Data geek heaven
Via Kameron at Brutal Woman, I found this presentation on how much of what we think we know about "the third world" is wrong. Specifically, it points out how much Asia and, to a lesser degree, South America have converged with Europe and Northern America with respect to factors like infant mortality and life expectancy, leaving Africa behind. But the use of graphics is the attention getter.
So, I was quite pleased to discover that the data tool, gapminder, that Rosling uses is now available for anyone to play with. You can pick from a bunch of pre-loaded data sets, and the site promises that there will eventually be the ability to add your own data. Data geek heaven.
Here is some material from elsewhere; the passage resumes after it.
"Re", "Re", "As", "Re", "Re", "Re", "Re", "Re", "Re", "Re", "Re", "Re", "Re", "Re", "Re", "Re", "Re", "Re", "Re", "Re", "Re", "Re", "Re", "Re", "Re", "Re", "Re", "Re", "Re", "Re", "Re", "Re", "Re", "Re", "Re", "Re", "Re", "Re", "Re", "Re", "Re"], "cartesian_positions_angstrom": [[-5.058, 4.173, -15.987], [-0.18, 4.68, -15.931], [-2.819, 5.803, -15.934], [-3.541, 11.173, -15.927], [-5.792, 9.557, -15.965], [-5.369, 6.845, -15.918], [2.108, 6.307, -15.941], [-0.516, 7.399, -15.93], [-2.394, 3.066, -15.891], [0.199, 2.021, -15.916], [-3.15, 8.451, -15.852], [-1.19, 5.971, -13.894], [-3.48, 4.322, -13.884], [1.429, 4.82, -13.875], [-4.232, 9.677, -13.84], [-1.538, 8.627, -13.803], [-6.09, 5.328, -13.821], [-6.439, 8.036, -13.882], [1.123, 7.516, -13.793], [3.723, 6.441, -13.734], [-0.79, 3.291, -13.584], [-3.772, 6.988, -13.469], [-2.656, 3.103, -11.861], [2.058, 6.133, -11.774], [-5.016, 8.421, -11.819], [0.448, 1.918, -11.787], [-1.92, 7.249, -11.728], [-4.626, 5.255, -11.647], [-3.351, 10.998, -11.657], [-0.25, 5.009, -11.631], [-6.14, 8.946, -9.375], [-4.019, 10.499, -9.308], [-4.266, 4.579, -9.264], [-0.017, 4.478, -9.242], [-2.062, 8.715, -9.356], [-2.163, 3.003, -9.233], [-4.082, 11.856, -7.266], [-0.011, 5.91, -7.25], [-4.22, 5.929, -7.233], [-6.218, 7.345, -7.293], [2.079, 7.227, -7.265], [-2.098, 7.214, -7.235], [-4.154, 4.557, -5.193], [-2.077, 8.88, -5.193], [-4.154, 10.478, -5.193], [-6.231, 8.88, -5.193], [0.0, 4.557, -5.193], [-2.077, 2.96, -5.193], [-4.154, 5.92, -3.116], [-2.077, 7.283, -3.116], [-8.308, 5.92, -3.116], [-6.231, 7.283, -3.116], [0.0, 5.92, -3.116], [2.077, 7.283, -3.116], [-4.154, 4.557, -1.038], [-2.077, 8.88, -1.038], [-4.154, 10.478, -1.038], [-6.231, 8.88, -1.038], [0.0, 4.557, -1.038], [-2.077, 2.96, -1.038], [-4.154, 5.92, 1.038], [-2.077, 7.283, 1.038], [-8.308, 5.92, 1.038], [-6.231, 7.283, 1.038], [0.0, 5.92, 1.038], [2.077, 7.283, 1.038], [-4.154, 4.557, 3.116], [-2.077, 8.88, 3.116], [-4.154, 10.478, 3.116], [-6.231, 8.88, 3.116], [0.0, 4.557, 3.116], [-2.077, 2.96, 3.116], [-4.154, 5.92, 5.193], [-2.077, 7.283, 5.193], [-8.308, 5.92, 5.193], [-6.231, 7.283, 5.193], [0.0, 5.92, 5.193], [2.077, 7.283, 5.193], [-4.153, 4.544, 7.25], [-4.178, 10.45, 7.264], [0.014, 4.576, 7.258], [-2.055, 2.975, 7.256], [-2.087, 8.873, 7.278], [-6.254, 8.846, 7.3], [0.025, 5.982, 9.29], [-4.168, 5.928, 9.291], [-4.196, 11.74, 9.373], [-6.279, 7.203, 9.363], [2.111, 7.284, 9.327], [-2.094, 7.287, 9.37], [0.063, 4.599, 11.296], [-2.027, 3.051, 11.31], [-4.165, 4.555, 11.338], [-4.253, 10.446, 11.508], [-6.28, 8.75, 11.469], [-2.105, 8.886, 11.459], [3.103, 5.688, 13.514], [0.315, 5.266, 13.638], [-4.52, 5.116, 13.677], [-6.403, 7.251, 13.745], [-1.771, 7.684, 13.792], [-1.273, 2.471, 13.796], [0.025, 1.024, 15.516], [-0.729, 6.49, 15.716], [-3.484, 7.565, 15.657], [-1.008, 9.275, 15.624], [1.822, 5.396, 15.753], [-3.66, 10.196, 15.784], [-0.407, 3.789, 15.747], [-6.011, 8.7, 15.751], [-5.606, 5.963, 15.814], [1.416, 8.136, 15.742], [-2.934, 4.882, 15.794], [-1.779, 7.763, 17.747], [-6.724, 7.185, 17.804], [-1.029, 2.32, 17.777], [-3.997, 6.138, 17.832], [3.5, 5.572, 17.867], [0.848, 6.636, 17.88], [1.176, 3.947, 17.892], [-1.39, 5.045, 17.9], [-4.434, 8.807, 17.948], [-3.642, 3.434, 17.862], [-2.064, 10.406, 17.987], [-0.739, 6.543, 20.119], [-1.115, 9.189, 20.142], [-3.751, 10.296, 20.156], [1.913, 5.448, 20.102], [-2.998, 4.911, 20.14], [-5.644, 5.99, 20.12], [0.009, 1.134, 20.088], [1.541, 8.151, 20.139], [-3.363, 7.584, 20.137], [-6.009, 8.662, 20.084], [-0.358, 3.808, 20.133], [-1.783, 7.713, 22.354], [-2.133, 10.412, 22.281], [3.526, 5.584, 22.298], [0.843, 6.633, 22.281], [-4.05, 6.092, 22.355], [-6.687, 7.178, 22.268], [-1.02, 2.32, 22.32], [-3.655, 3.406, 22.295], [-4.441, 8.804, 22.273], [1.238, 3.963, 22.307], [-1.41, 5.037, 22.23]]}}, {"contact_face": "(0001)", "contact_strains_percent": [4.4, -2.5], "area_angstrom2": 73.8, "formula": "As42Ga21In18Re66", "electron_barrier_eV": -0.31, "hole_barrier_eV": 0.83, "interface_energy_J_per_m2": 1.28, "k_mesh": [4, 4, 1], "largest_force_eV_per_angstrom": 0.113, "relaxation_settled": true, "thickest_mixed_layer_angstrom": 0.0, "contact_atoms": 66, "contact_atoms_over_3.6_angstrom_from_the_semiconductors": 44, "structure_from_the_learned_potential": {"lattice_angstrom": [[4.154, 5.92, 0.0], [-8.308, 5.92, 0.0], [2.006, -2.632, 40.47]], "species": ["Re", "Re", "Re", "Re", "Re", "Re", "Re", "Re", "Re", "Re", "Re", "Re", "Re", "Re", "Re", "Re", "Re", "Re", "Re", "Re", "Re", "Re", "As", "As", "As", "Ga", "As", "Ga", "Ga", "As", "In", "In", "As", "As", "In", "Ga", "Ga", "Ga", "As", "As", "As", "As", "In", "As", "In", "As", "In", "Ga", "As", "Ga", "As", "Ga", "As", "As", "In", "As", "In", "As", "In", "Ga", "As", "Ga", "As", "Ga", "As", "As", "In", "As", "In", "As", "In", "Ga", "As", "Ga", "As", "Ga", "As", "As", "As", "As", "In", "In", "In", "Ga", "Ga", "Ga", "As", "As", "As", "In", "As", "As", "As", "In", "In", "Ga", "Ga", "Ga", "As", "As", "As", "As", "As", "Re", "Re", "Re", "Re", "Re", "Re", "Re", "Re", "Re", "Re", "Re", "Re", "Re", "Re", "Re", "Re", "Re", "Re", "Re", "Re", "Re", "Re", "Re", "Re", "Re", "Re", "Re", "Re", "Re", "Re", "Re", "Re", "Re", "Re", "Re", "Re", "Re", "Re", "Re", "Re", "Re", "Re", "Re", "Re"], "cartesian_positions_angstrom": [[1.543, 6.324, -15.887], [-4.869, 10.1, -15.867], [0.767, 3.59, -15.866], [-1.129, 5.787, -15.844], [-5.652, 7.366, -15.843], [-2.246, 10.599, -15.824], [-3.765, 5.225, -15.831], [-1.843, 3.074, -15.802], [-3.0, 7.921, -15.782], [-0.369, 8.454, -15.792], [0.011, 0.954, -15.734], [0.435, 5.162, -13.835], [-6.03, 8.994, -13.789], [-2.276, 4.662, -13.718], [-4.22, 6.784, -13.709], [1.206, 7.844, -13.703], [-6.795, 6.22, -13.658], [-4.91, 4.109, -13.644], [2.966, 5.724, -13.637], [-3.403, 9.518, -13.604], [-1.508, 7.299, -13.587], [-0.342, 2.551, -13.474], [-0.274, 8.385, -11.748], [-6.857, 7.823, -11.731], [-3.175, 7.887, -11.702], [-0.851, 4.912, -11.644], [-1.599, 1.377, -11.612], [-3.635, 5.218, -11.544], [-3.919, 11.111, -11.533], [-0.06, 4.582, -9.355], [-6.254, 8.951, -9.403], [-2.003, 8.829, -9.383], [-4.092, 10.427, -9.24], [-4.088, 4.54, -9.214], [-2.047, 2.84, -9.306], [-0.044, 5.911, -7.246], [-4.132, 11.858, -7.233], [-4.144, 5.956, -7.229], [-6.229, 7.314, -7.331], [-2.068, 7.284, -7.284], [2.064, 7.205, -7.239], [-4.154, 4.557, -5.193], [-2.077, 8.88, -5.193], [-4.154, 10.478, -5.193], [-6.231, 8.88, -5.193], [0.0, 4.557, -5.193], [-2.077, 2.96, -5.193], [-4.154, 5.92, -3.116], [-2.077, 7.283, -3.116], [-8.308, 5.92, -3.116], [-6.231, 7.283, -3.116], [0.0, 5.92, -3.116], [2.077, 7.283, -3.116], [-4.154, 4.557, -1.038], [-2.077, 8.88, -1.038], [-4.154, 10.478, -1.038], [-6.231, 8.88, -1.038], [0.0, 4.557, -1.038], [-2.077, 2.96, -1.038], [-4.154, 5.92, 1.038], [-2.077, 7.283, 1.038], [-8.308, 5.92, 1.038], [-6.231, 7.283, 1.038], [0.0, 5.92, 1.038], [2.077, 7.283, 1.038], [-4.154, 4.557, 3.116], [-2.077, 8.88, 3.116], [-4.154, 10.478, 3.116], [-6.231, 8.88, 3.116], [0.0, 4.557, 3.116], [-2.077, 2.96, 3.116], [-4.154, 5.92, 5.193], [-2.077, 7.283, 5.193], [-8.308, 5.92, 5.193], [-6.231, 7.283, 5.193], [0.0, 5.92, 5.193], [2.077, 7.283, 5.193], [-4.158, 4.512, 7.23], [-0.003, 4.543, 7.27], [-4.153, 10.488, 7.296], [-6.228, 8.897, 7.254], [-2.091, 8.864, 7.264], [-2.074, 2.937, 7.283], [-4.185, 5.893, 9.244], [-4.163, 11.913, 9.328], [0.046, 5.88, 9.345], [-2.076, 7.172, 9.308], [-6.211, 7.27, 9.335], [2.052, 7.307, 9.427], [-2.125, 8.928, 11.174], [-4.264, 4.616, 11.311], [0.05, 4.373, 11.327], [-4.189, 10.507, 11.348], [-6.154, 8.737, 11.488], [-2.188, 2.97, 11.541], [-4.956, 5.382, 13.644], [0.324, 4.972, 13.662], [-3.956, 11.012, 13.709], [-1.638, 8.55, 13.772], [1.206, 7.501, 13.8], [-4.842, 8.046, 13.805], [-0.027, 1.978, 13.822], [-2.322, 5.572, 13.837], [-2.902, 7.423, 15.555], [-2.12, 10.189, 15.635], [1.669, 5.835, 15.758], [-1.73, 2.622, 15.75], [0.941, 3.193, 15.799], [-4.77, 9.609, 15.79], [-0.259, 8.047, 15.812], [0.142, 0.492, 15.882], [-3.605, 4.764, 15.891], [-0.985, 5.316, 15.924], [-5.543, 6.919, 15.93], [-3.256, 9.036, 17.864], [1.27, 7.428, 17.922], [-1.41, 6.937, 17.924], [-0.256, 2.08, 17.952], [-4.005, 6.366, 17.952], [-0.652, 9.591, 17.946], [3.14, 5.275, 17.951], [-5.911, 8.523, 17.977], [-2.13, 4.174, 17.981], [0.526, 4.732, 18.0], [-6.669, 5.773, 18.012], [-2.129, 10.114, 20.193], [-2.883, 7.461, 20.216], [-3.65, 4.755, 20.198], [-8.178, 6.384, 20.186], [-4.75, 9.6, 20.187], [-5.52, 6.902, 20.186],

On a somewhat related note, does anyone know if there’s a way to condition the color of a bar in an Excel bar graph on the value of a boolean value of another data series? I wound up doing it by hand for the presentation I was working on today, but there ought to be a way to it automatically?
July 15th, 2007 at 9:26 am
The disparity between Africa and the rest of the “Third World” has become so large that in economic analyses that use regressions, you often see an “Africa” variable.
July 16th, 2007 at 3:13 pm
Elizabeth,
Here is a link which may be helpful.
http://www.mrexcel.com/archive/Chart/6809.html
July 16th, 2007 at 11:45 pm
I believe in Matlab (kind of like Dorothy). I can’t recommend it more highly for making graphs like you’re describing (and, I could tell you how to do what you want in Matlab).
Sincerely, I believe the world would be a better place if all analysis and number crunching was done with matlab rather than with excell (Have you ever heard Edward Tufte blaming the Columbia disaster?)
bj
July 17th, 2007 at 7:08 pm
That is an amazing data display-thanks for the links.